12. An ink jet head for use in a hot melt ink jet system adapted to be removably mounted on a support, comprising a refillable ink jet head including an ink reservoir, a supply of hot melt ink in the reservoir, an array of orifices and transducer means for causing selective ejection of hot melt ink through the orifices in response to control signals, including a resettable polarizable element in the ink jet head and means for setting a selected polarization condition in the polarizable element for indicating a full status of the hot melt ink supply in the reservoir.
1. An ink jet system comprising ink jet head means for jetting ink including an ink supply, an array of orifices, transducer means for causing selective ejection of ink drops through the orifices, counter means for counting the drops ejected through the orifices, nonvolatile memory means including means for storing a number corresponding to the number of drops ejected through the orifices in the ink jet head means and to indicate appropriate action when the number of drops exceeds a selected number and reset means for resetting the nonvolatile memory means upon replenishment of the ink supply.

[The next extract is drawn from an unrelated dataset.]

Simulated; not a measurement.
{"formula": "Sc6MnIn2", "space_group": "P-62m", "property": "magnetic ground state among collinear orders", "method": {"name": "r²SCAN", "program": "dft", "known_error": "On metals of V to Ni other than oxides and halides in our tests, it told rightly whether a magnet has a net moment or is an antiferromagnet in 82 of 96, made strong magnets' net moments 14% too large on average, and gave moments to 13 of 22 that have no magnetic order. Its competing phases and elements may have used any of our builds. Put on one zero, their energies agreed within 0.13 meV per atom in nine of ten, but about one magnetic run in fifty ended in another state."}, "notes": ["The moments are spins alone, and a site's is that within a sphere whose radius is about 0.4 of its atom's shortest bond.", "A label such as Sc1 counts that element's sites, in the structure's order.", "The polarisation is averaged over about 0.1 eV.", "Moments that are too large can reverse the polarisation's sign, as they do in iron.", "In our tests r²SCAN made most magnetic metals' net moments too large, a few by over half. A weak moment can be several times too large, and even a large one may not be real."], "caution": "Some of these results are doubtful; see the notes after them.", "structure": {"cell": {"a": 8.194, "c": 3.553}, "sites": [["Sc", "3f", 0.3859, 0, 0], ["Sc", "3g", 0.7446, 0, 0.5], ["Mn", "1a", 0, 0, 0], ["In", "2d", "1/3", "2/3", 0.5]], "relaxed_in": "r²SCAN", "starting_structure": "a calculated one from the Alexandria database"}, "values": {"magnetic_order": "ferrimagnetic", "kind_of_order_is_decided_in_this_method": true, "net_moment_μB_per_formula_unit": 0.06, "magnetisation_T": 0.003, "site_moments_μB": {"Sc1": 0.4, "Sc2": 0.3, "Mn": -3.65, "In": -0.05}, "spin_polarisation_at_fermi_level_percent": 65, "list_of_orders": [{"order": "parallel spins on Mn", "energy_meV_per_magnetic_atom": 0}, {"order": "spins opposed in none of the Mn–Mn pairs at 3.55 Å and 1/3 at 8.19 Å", "energy_meV_per_magnetic_atom": 41}, {"order": "spins opposed in none of the Mn–Mn pairs at 3.55 Å and 2/3 at 8.19 Å", "energy_meV_per_magnetic_atom": 88}, {"order": "spins opposed in half of the Mn–Mn pairs at 3.55 Å and none at 8.19 Å", "energy_meV_per_magnetic_atom": 143}, {"order": "spins opposed in all of the Mn–Mn pairs at 3.55 Å and none at 8.19 Å", "energy_meV_per_magnetic_atom": 292}]}, "ground_state": {"method": "r²SCAN", "program": "dft", "energy_above_hull_meV_per_atom": 44}, "notes_on_the_results": {"notes": ["By their coarse meshes of k-points, the list's energies can be several meV off.", "The sites' moments are largely cancelled by an opposed spin that is spread over the other atoms and between them.", "This is the lowest state found from eight collinear starts. The list's distances and energies, per Mn, are from rougher runs with fewer k-points, on the structure relaxed from parallel spins. With the two compared states relaxed and with the full k-points, the best other state of short period whose large spins aren't parallel (spins opposed in none of the pairs at 3.55 Å and 2/3 at 8.19 Å) lies 84 meV per Mn higher. An order that turns over less often, as with two layers up and two down, or unevenly, as with one spin in four, lies closer to parallel spins, at +41 meV per Mn with the full k-points, but isn't counted as the best other state. The list leaves out further states, from +192 up."]}}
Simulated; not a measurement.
{"formula": "Sr2Ni2Sn2N", "space_group": "C2/m", "property": "electric field gradients and quadrupole couplings", "method": {"name": "r²SCAN", "program": "our DFT code", "known_error": "In our tests on 74 crystals, 83 quadrupole couplings of various elements lay typically 10% from the measured ones, and within 25% four times in five, though small ones can be far off."}, "notes": ["The gradients are for atoms at rest. Vzz is the tensor's principal value of largest size. A coupling is the size of eQVzz/h, for the isotope's tabulated quadrupole moment Q (Stone, IAEA, INDC(NDS)-0833, 2021).", "Spin–orbit coupling is left out, which can move the gradients at and beside Sn. In our tests it moved some heavy elements' by next to nothing, and Bi's in Bi₂Se₃ by over half.", "The gradient at Ni is less sure than the known error says. In our repeats of gradients over 0.3 × 10²¹ V/m² that passed our other checks, our DFT code's and VASP's sizes differed by over a quarter at 17 of 48 sites of Ni and 12 of 44 of Ir, against 4% of all others."], "caution": "Some of these results are doubtful; see the notes after them.", "values": {"sites": {"Sr": {"Vzz_1e21_V_per_m2": 3.87, "asymmetry": 0.15, "isotope": "87Sr", "quadrupole_coupling_size_MHz": 28.6, "highest_NQR_line_MHz": 4.75}, "Ni": {"Vzz_1e21_V_per_m2": 2.15, "asymmetry": 0.84, "isotope": "61Ni", "quadrupole_coupling_size_MHz": 8.43, "highest_NQR_line_MHz": 4.69}, "Sn": {"Vzz_1e21_V_per_m2": 13.5, "asymmetry": 0.06}, "N": {"Vzz_1e21_V_per_m2": -1.71, "asymmetry": 0.12, "Vzz_axis": "towards a neighbouring Ni", "isotope": "14N", "quadrupole_coupling_size_MHz": 0.846, "highest_NQR_line_MHz": 0.66}}}, "structure": {"cell": {"a": 11.641, "b": 4.153, "c": 7.546, "beta": 123.87}, "sites": [["Sr", "4i", 0.4399, 0, 0.1731], ["Ni", "4i", 0.1666, 0, 0.231], ["Sn", "4i", 0.1852, 0, 0.5928], ["N", "2a", 0, 0, 0]], "relaxed_in": "r²SCAN", "starting_structure": "a calculated one from the Alexandria database"}, "ground_state": {"method": "r²SCAN", "program": "our DFT code", "energy_above_hull_meV_per_atom": 8, "magnetic_order": "none"}, "notes_on_the_results": {"notes": ["By Löwdin's projections, N's p orbital along the axis of Vzz holds 1.41 electrons, and the two across it 1.40 each on average. These counts move charge from anions to cations, so they compare only between sites with like neighbours, and to about 0.03 electron. In our tests an imbalance of under 0.2 electron followed the gradient poorly.", "At Sr, Ni and Sn, a coarser mesh of k-points may change the gradient by up to a quarter, or by 0.04 × 10²¹ V/m² where it is small.", "Where the asymmetry is near 1, Vzz's sign and axis say little."]}, "run_times": {"this_property": ["Our DFT code, r²SCAN single point with electric field gradients, 2 runs (7 atoms): 20 s (1,344 k-points) and 32 s (2,673 k-points) on 16 vCPUs (AMD EPYC).", "Our DFT code, r²SCAN single point (7 atoms, 672 k-points): 15 s on 16 vCPUs (AMD EPYC).", "Together these used 18 vCPU-minutes."]}}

10. An ink jet system comprising support means for supporting an ink jet head and a substrate for relative motion between the ink jet head and the substrate so as to produce an image on the substrate during operation of the system, ink jet head means for jetting ink including an ink reservoir, an array of orifices and transducer means for causing selective ejection of ink drops through the orifices in response to control signals, control means including means for causing relative motion between the ink jet head means and the substrate and means for supplying control signals to the transducer means to cause ejection of ink through the array of orifices, counter means for counting the drops ejected through the orifices, nonvolatile memory means including means for storing a number corresponding to the number of drops ejected through the orifices in the ink jet head means and means for producing a signal to indicate appropriate action when the number of drops ejected through the orifices reaches or exceeds a predetermined number, and counter control means arranged to initiate counting by the counter means only when a security arrangement has been activated, wherein the security means includes a resettable polarizable element in the ink jet head means and means for setting a selected polarization condition of the polarizable element in response to replenishment of ink in the ink reservoir and wherein the counter means and nonvolatile memory means are included in the control means and wherein the control means includes means for resetting the nonvolatile memory means in response to detection of the polarizable element in the ink jet head means and for altering the polarization condition of the polarizable element when the nonvolatile memory means is reset.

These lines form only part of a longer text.